Oceania

The Red Center Wonders – Australia

From Darwin, after a two-hours flight, we reached the Red Center and, as we landed, we understood why people call it so. The landscape is desert, there is nothing but rocks and red dirt. In the middle of nothing stands Alice Springs, one of the most famous Australian Outback towns; from here several tours allow you to explore the surrounding areas, including the famous Uluru (Ayers Rock).

There is something to suit every desire, and we chose the Rock tour (therocktour.com.au/), meant for the very adventurous travelers. It is a tour where you can camp, actively participate in collecting firewood, cooking and all that you need to do. Also you have to sleep in open-air sleeping bags, arranged in a circle around the fire, surrounded by nothing but the desert and under a wonderful sky filled with stars. I know that it sounds very romantic, but when it’s zero degrees out there, romanticism disappears and only the raw reality of the freezing cold remains. But we survived, and we are here to tell it to you.

The stops we made during the tour were Kings Canyon, Uluru and Kata Tjuta.
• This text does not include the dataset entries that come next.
Relaxed crystal structures

FeScGaAlN4 (I4/mmm), relaxed in r2SCAN:
{"group": "I4/mmm", "cell": {"a": 4.283, "c": 17.009}, "sites": [["Fe", "4c", 0, 0.5, 0], ["Sc", "4d", 0, 0.5, 0.25], ["Ga", "4e", 0, 0, 0.1205], ["Al", "4e", 0, 0, 0.3804], ["N", "2a", 0, 0, 0], ["N", "2b", 0, 0, 0.5], ["N", "4e", 0, 0, 0.2587], ["N", "8g", 0, 0.5, 0.1203]]}

FeScGaAlN4 (Pc), relaxed in r2SCAN:
{"group": "Pn", "cell": {"a": 6.602, "b": 5.611, "c": 5.117, "beta": 90.04}, "sites": [["Sc", "2a", 0.125, 0.8347, 0], ["Fe", "2a", 0.3763, 0.3331, 0.0076], ["Al", "2a", 0.6258, 0.8212, 0.0122], ["Ga", "2a", 0.8742, 0.3338, 0.0114], ["N", "2a", 0.1282, 0.8493, 0.4189], ["N", "2a", 0.3577, 0.3384, 0.3912], ["N", "2a", 0.6233, 0.81, 0.381], ["N", "2a", 0.8927, 0.3351, 0.392]]}

FeScGaAlN4 (P3m1), relaxed in r2SCAN:
{"group": "P3m1", "cell": {"a": 3.16, "c": 20.686}, "sites": [["N", "1a", 0, 0, 0], ["Sc", "1b", "1/3", "2/3", 0.076], ["N", "1c", "2/3", "1/3", 0.1274], ["Sc", "1a", 0, 0, 0.2035], ["N", "1b", "1/3", "2/3", 0.2503], ["Fe", "1b", "1/3", "2/3", 0.3398], ["N", "1c", "2/3", "1/3", 0.3738], ["Al", "1c", "2/3", "1/3", 0.4653], ["N", "1a", 0, 0, 0.4942], ["Al", "1a", 0, 0, 0.5852], ["N", "1c", "2/3", "1/3", 0.6137], ["Ga", "1c", "2/3", "1/3", 0.708], ["N", "1a", 0, 0, 0.7399], ["Ga", "1a", 0, 0, 0.8341], ["N", "1c", "2/3", "1/3", 0.8658], ["Fe", "1c", "2/3", "1/3", 0.9605]]}

FeScGaAlN4 (Cm), relaxed in r2SCAN:
{"group": "Cm", "cell": {"a": 5.467, "b": 3.154, "c": 102.401, "beta": 90.2}, "sites": [["Fe", "2a", 0, 0, 0], ["Fe", "2a", 0.0002, 0, 0.3539], ["Fe", "2a", 0.0163, 0, 0.9253], ["Fe", "2a", 0.3311, 0, 0.3788], ["Fe", "2a", 0.3361, 0, 0.304], ["Fe", "2a", 0.3465, 0, 0.9503], ["Fe", "2a", 0.6684, 0, 0.3289], ["Fe", "2a", 0.6751, 0, 0.9753], ["Fe", "2a", 0.684, 0, 0.9003], ["Fe", "2a", 0.9789, 0, 0.2795], ["Sc", "2a", 0.3071, 0, 0.028], ["Sc", "2a", 0.3135, 0, 0.1045], ["Sc", "2a", 0.3183, 0, 0.257], ["Sc", "2a", 0.3187, 0, 0.1808], ["Sc", "2a", 0.645, 0, 0.079], ["Sc", "2a", 0.6503, 0, 0.1554], ["Sc", "2a", 0.654, 0, 0.2317], ["Sc", "2a", 0.9764, 0, 0.0536], ["Sc", "2a", 0.9819, 0, 0.1299], ["Sc", "2a", 0.9868, 0, 0.2062], ["Ga", "2a", 0.3318, 0, 0.4298], ["Ga", "2a", 0.335, 0, 0.4806], ["Ga", "2a", 0.3382, 0, 0.5313], ["Ga", "2a", 0.3414, 0, 0.5821], ["Ga", "2a", 0.3445, 0, 0.633], ["Ga", "2a", 0.6635, 0, 0.4044], ["Ga", "2a", 0.6667, 0, 0.4552], ["Ga", "2a", 0.6699, 0, 0.5059], ["Ga", "2a", 0.6731, 0, 0.5567], ["Ga", "2a", 0.6763, 0, 0.6075], ["Al", "2a", 0.3476, 0, 0.6819], ["Al", "2a", 0.3506, 0, 0.7302], ["Al", "2a", 0.3535, 0, 0.7786], ["Al", "2a", 0.3565, 0, 0.8269], ["Al", "2a", 0.3593, 0, 0.8752], ["Al", "2a", 0.6794, 0, 0.6577], ["Al", "2a", 0.6824, 0, 0.7061], ["Al", "2a", 0.6853, 0, 0.7544], ["Al", "2a", 0.6883, 0, 0.8027], ["Al", "2a", 0.6913, 0, 0.8511], ["N", "2a", 0.0031, 0, 0.298], ["N", "2a", 0.0134, 0, 0.9441], ["N", "2a", 0.3109, 0, 0.0667], ["N", "2a", 0.3161, 0, 0.143], ["N", "2a", 0.3213, 0, 0.2194], ["N", "2a", 0.3298, 0, 0.3981], ["N", "2a", 0.333, 0, 0.4489], ["N", "2a", 0.3351, 0, 0.3228], ["N", "2a", 0.3363, 0, 0.4997], ["N", "2a", 0.3395, 0, 0.5505], ["N", "2a", 0.3423, 0, 0.969], ["N", "2a", 0.3426, 0, 0.6013], ["N", "2a", 0.3458, 0, 0.6522], ["N", "2a", 0.3487, 0, 0.7004], ["N", "2a", 0.3517, 0, 0.7487], ["N", "2a", 0.3547, 0, 0.7971], ["N", "2a", 0.3577, 0, 0.8454], ["N", "2a", 0.3599, 0, 0.8938], ["N", "2a", 0.6427, 0, 0.0414], ["N", "2a", 0.6477, 0, 0.1176], ["N", "2a", 0.6529, 0, 0.1939], ["N", "2a", 0.6625, 0, 0.2704], ["N", "2a", 0.6646, 0, 0.4235], ["N", "2a", 0.6669, 0, 0.3477], ["N", "2a", 0.6669, 0, 0.9939], ["N", "2a", 0.6678, 0, 0.4743], ["N", "2a", 0.6711, 0, 0.5251], ["N", "2a", 0.6742, 0, 0.5759], ["N", "2a", 0.6774, 0, 0.6267], ["N", "2a", 0.6805, 0, 0.6762], ["N", "2a", 0.6834, 0, 0.7246], ["N", "2a", 0.6832, 0, 0.9192], ["N", "2a", 0.6864, 0, 0.7729], ["N", "2a", 0.6894, 0, 0.8212], ["N", "2a", 0.6923, 0, 0.8696], ["N", "2a", 0.9741, 0, 0.0171], ["N", "2a", 0.9793, 0, 0.0922], ["N", "2a", 0.9845, 0, 0.1685], ["N", "2a", 0.9901, 0, 0.2449], ["N", "2a", 0.9995, 0, 0.3727]]}

FeScGaAlN4 (P-3m1), relaxed in r2SCAN:
{"group": "P-3m1", "cell": {"a": 3.16, "c": 41.064}, "sites": [["N", "1a", 0, 0, 0], ["Sc", "2d", "1/3", "2/3", 0.0318], ["N", "2d", "2/3", "1/3", 0.063], ["Sc", "2c", 0, 0, 0.0957], ["N", "2d", "1/3", "2/3", 0.1232], ["Fe", "2d", "1/3", "2/3", 0.166], ["N", "2d", "2/3", "1/3", 0.1826], ["Al", "2d", "2/3", "1/3", 0.2289], ["N", "2c", 0, 0, 0.2433], ["Al", "2c", 0, 0, 0.2893], ["N", "2d", "2/3", "1/3", 0.3034], ["Ga", "2d", "2/3", "1/3", 0.3511], ["N", "2c", 0, 0, 0.3669], ["Ga", "2c", 0, 0, 0.4145], ["N", "2d", "2/3", "1/3", 0.4303], ["Fe", "2d", "2/3", "1/3", 0.4779], ["N", "1b", 0, 0, 0.5]]}

FeScGaAlN4 (P21), relaxed in r2SCAN:
{"group": "P2_1", "cell": {"a": 5.593, "b": 5.127, "c": 6.592, "beta": 89.82}, "sites": [["Sc", "2a", 0.0862, 0, 0.1342], ["Fe", "2a", 0.5868, 0.0081, 0.3841], ["Al", "2a", 0.0816, 0.0092, 0.6212], ["Ga", "2a", 0.5787, 0.0076, 0.8693], ["N", "2a", 0.0828, 0.4157, 0.1401], ["N", "2a", 0.5951, 0.388, 0.3747], ["N", "2a", 0.0845, 0.3759, 0.6023], ["N", "2a", 0.5555, 0.3874, 0.8733]]}

FeGa2AlN4 (P21), relaxed in r2SCAN:
{"group": "P2_1", "cell": {"a": 5.504, "b": 5.133, "c": 6.331, "beta": 89.86}, "sites": [["Ga", "2a", 0.0812, 0, 0.1266], ["Fe", "2a", 0.5848, 0.0023, 0.3796], ["Al", "2a", 0.081, -0.001, 0.6235], ["Ga", "2a", 0.5845, 0.0008, 0.8748], ["N", "2a", 0.0803, 0.381, 0.1303], ["N", "2a", 0.5928, 0.3794, 0.3739], ["N", "2a", 0.0764, 0.368, 0.6188], ["N", "2a", 0.5837, 0.3797, 0.8753]]}

Relaxed structures: ZrTiCu2Si4

One point defect at a time was put into ZrTiCu2Si4: Si vacancy (next to 4 Si, 2 Ti and 2 Zr); Ti vacancy; Si-on-Cu antisite. The perfect cell has 32 atoms. Its lattice was held, and the atoms relaxed.

A neutral Si vacancy (next to 4 Si, 2 Ti and 2 Zr) in ZrTiCu2Si4 (P4mm), 32-atom cell, relaxed in r2SCAN:
{"group": "Imm2", "cell": {"a": 7.261, "b": 7.261, "c": 17.619}, "sites": [["Cu", "2a", 0, 0, 0.3914], ["Cu", "2a", 0, 0, 0.891], ["Cu", "2b", 0, 0.5, 0.3898], ["Cu", "2b", 0, 0.5, 0.891], ["Cu", "8e", 0.2499, 0.2516, 0.8907], ["Si", "2a", 0, 0, 0.1277], ["Si", "2b", 0, 0.5, 0.1272], ["Si", "2b", 0, 0.5, 0.6284], ["Si", "4c", 0.2467, 0, 0.483], ["Si", "4c", 0.2488, 0, 0.9797], ["Si", "4d", 0, 0.2471, 0.8029], ["Si", "4d", 0, 0.2478, 0.3031], ["Si", "8e", 0.2482, 0.2499, 0.1268], ["Ti", "4d", 0, 0.2516, 0.0155], ["Ti", "4d", 0, 0.2566, 0.5158], ["Zr", "4c", 0.2431, 0.5, 0.2509], ["Zr", "4c", 0.2482, 0.5, 0.7503]]}

A neutral Si vacancy (next to 4 Si, 2 Ti and 2 Zr) in ZrTiCu2Si4 (P4mm), 32-atom cell, relaxed in PBEsol:
{"group": "Imm2", "cell": {"a": 7.236, "b": 7.236, "c": 17.396}, "sites": [["Cu", "2a", 0, 0, 0.391], ["Cu", "2a", 0, 0, 0.8907], ["Cu", "2b", 0, 0.5, 0.3895], ["Cu", "2b", 0, 0.5, 0.8907], ["Cu", "8e", 0.25, 0.2485, 0.3904], ["Si", "2a", 0, 0, 0.1282], ["Si", "2b", 0, 0.5, 0.1278], ["Si", "2b", 0, 0.5, 0.6289], ["Si", "4c", 0.247, 0, 0.4843], ["Si", "4c", 0.2488, 0, 0.9813], ["Si", "4d", 0, 0.2475, 0.8008], ["Si", "4d", 0, 0.2481, 0.3007], ["Si", "8e", 0.25, 0.2485, 0.6274], ["Ti", "4d", 0, 0.2516, 0.0154], ["Ti", "4d", 0, 0.2557, 0.5159], ["Zr", "4c", 0.2447, 0.5, 0.2512], ["Zr", "4c", 0.2484, 0.5, 0.7509]]}

A neutral Ti vacancy in ZrTiCu2Si4 (P4mm), 32-atom cell, relaxed in r2SCAN:
{"group": "I4mm", "cell": {"a": 7.261, "c": 17.619}, "sites": [["Cu", "8d", 0, 0.2479, 0.3912], ["Cu", "8d", 0, 0.2538, 0.8927], ["Si", "2a", 0, 0, 0.3012], ["Si", "2a", 0, 0, 0.8086], ["Si", "4b", 0, 0.5, 0.3031], ["Si", "8c", 0.2436, 0.2436, 0.4831], ["Si", "8d", 0, 0.2481, 0.1276], ["Si", "8d", 0, 0.251, 0.6231], ["Ti", "2a", 0, 0, 0.0165], ["Ti", "4b", 0, 0.5, 0.0157], ["Zr", "8c", 0.248, 0.248, 0.7491]]}

A neutral Ti vacancy in ZrTiCu2Si4 (P4mm), 32-atom cell, relaxed in PBEsol:
{"group": "I4mm", "cell": {"a": 7.236, "c": 17.396}, "sites": [["Cu", "8d", 0, 0.2479, 0.3906], ["Cu", "8d", 0, 0.2539, 0.8925], ["Si", "2a", 0, 0, 0.2986], ["Si", "2a", 0, 0, 0.8069], ["Si", "4b", 0, 0.5, 0.3009], ["Si", "8c", 0.2428, 0.2428, 0.4845], ["Si", "8d", 0, 0.2482, 0.1281], ["Si", "8d", 0, 0.2508, 0.6236], ["Ti", "2a", 0, 0, 0.0164], ["Ti", "4b", 0, 0.5, 0.0158], ["Zr", "8c", 0.2476, 0.2476, 0.7496]]}

A neutral Si-on-Cu antisite in ZrTiCu2Si4 (P4mm), 32-atom cell, relaxed in r2SCAN:
32
Lattice="-7.2607 0 0 0 7.2607 0 -3.6304 -3.6304 -8.8094" pbc="T T T"
Si -7.256 -1.815 -6.661
Si -3.635 -1.815 -6.661
Si -9.076 0 -6.666
Si -5.446 0 -6.665
Si -7.256 1.815 -6.661
Si -3.635 1.815 -6.661
Si -9.076 3.63 -6.655
Si -5.446 3.63 -6.657
Ti -9.076 -1.786 -4.694
Ti -5.446 -1.843 -4.695
Ti -9.076 1.786 -4.694
Ti -5.446 1.843 -4.695
Si -7.219 0 -4.158
Si -3.672 0 -4.158
Si -7.274 3.63 -4.022
Si -3.618 3.63 -4.022
Cu -5.446 0 -2.507
Si -1.815 0 -2.46
Cu -7.299 1.775 -2.472
Cu -3.592 1.775 -2.472
Cu -5.446 3.63 -2.477
Cu -1.815 3.63 -2.454
Cu -7.299 5.485 -2.472
Cu -3.592 5.485 -2.472
Si -5.446 1.804 -0.963
Si -5.446 5.457 -0.963
Si -1.815 1.855 -0.829
Si -1.815 5.406 -0.829
Zr -3.62 0 -0.01
Zr -0.01 0 -0.01
Zr -7.23 3.63 -0.009
Zr -3.661 3.63 -0.009

A neutral Si-on-Cu antisite in ZrTiCu2Si4 (P4mm), 32-atom cell, relaxed in PBEsol:
32
Lattice="-7.236 0 0 0 7.236 0 -3.618 -3.618 -8.698" pbc="T T T"
Si -7.231 -1.809 -6.585
Si -3.623 -1.809 -6.585
Si -9.045 0 -6.59
Si -5.427 0 -6.593
Si -7.231 1.809 -6.585
Si -3.623 1.809 -6.585
Si -9.045 3.618 -6.578
Si -5.427 3.618 -6.582
Ti -9.045 -1.777 -4.633
Ti -5.427 -1.838 -4.636
Ti -9.045 1.777 -4.633
Ti -5.427 1.838 -4.636
Si -7.189 0 -4.133
Si -3.665 0 -4.133
Si -7.251 3.618 -3.992
Si -3.603 3.618 -3.992
Cu -5.427 0 -2.472
Si -1.809 0 -2.425
Cu -7.274 1.77 -2.436
Cu -3.58 1.77 -2.436
Cu -5.427 3.618 -2.441
Cu -1.809 3.618 -2.415
Cu -7.274 5.466 -2.436
Cu -3.58 5.466 -2.436
Si -5.427 1.796 -0.92
Si -5.427 5.44 -0.92
Si -1.809 1.852 -0.772
Si -1.809 5.384 -0.772
Zr -3.607 0 -0.018
Zr -0.011 0 -0.018
Zr -7.203 3.618 -0.016
Zr -3.651 3.618 -0.016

Located about halfway between Alice Spring and Uluru, Kings Canyon is an ancient formation of steep red rock walls, which stand out above a dense palm forest. The steep walls of Kings Canyon have formed in millions of years of erosion of small cracks in the rock. The 6-kilometer long Kings Canyon Rim Walk takes about 3-4 hours. The route offers spectacular views of the gorges below and of the surrounding landscapes. Going down the canyon you will find the Garden of Eden, a permanent natural pool surrounded by green vegetation. Later on, you might be able to admire the unusual rock formations eroded at the time of the Lost City.

Finally we saw Uluru: the most photographed monolith in the world and one of the most popular symbols of Australia. More precisely, it is a part of a much larger and mainly underground monolithic rock formation that also includes the Kata Tjuta and Mount Connor. A remarkable feature of the massif is the way in which it seems to change its color during different times of the day, from sunrise and to sunset. These color effects are due to the minerals of the rock.

Uluru has a special role in the mythology of dreamtime (or tjukurpa) of the local populations. Since it is considered as a sacred place for local aborigines, tourists are repeatedly forbidden to climb the mountain. Actually, in addition to the sacred reasons, there are also others such as those relating to safety issues and the environment. Despite the presence of a sort of handrail that starts only after an exhausting portion of climbing, the massif surface is extremely smooth and, as you go up, both the wind and the possibility of having a heatstroke increase. After about an hour of climbing, there are no toilets at the top, so all residuals left by tourists tend to slip down during the rainy season, thus ruining the ecosystem below. But many of the tourists who visit the site don’t care about it, and in the utmost indifference they go up with no respect for the value and the sacredness that the locals reserve for this rock.

At 25 kilometers far from Uluru, we visited the Kata Tjuta mountains (literally “many heads”), which are part of the same rock formation and have a similar red color.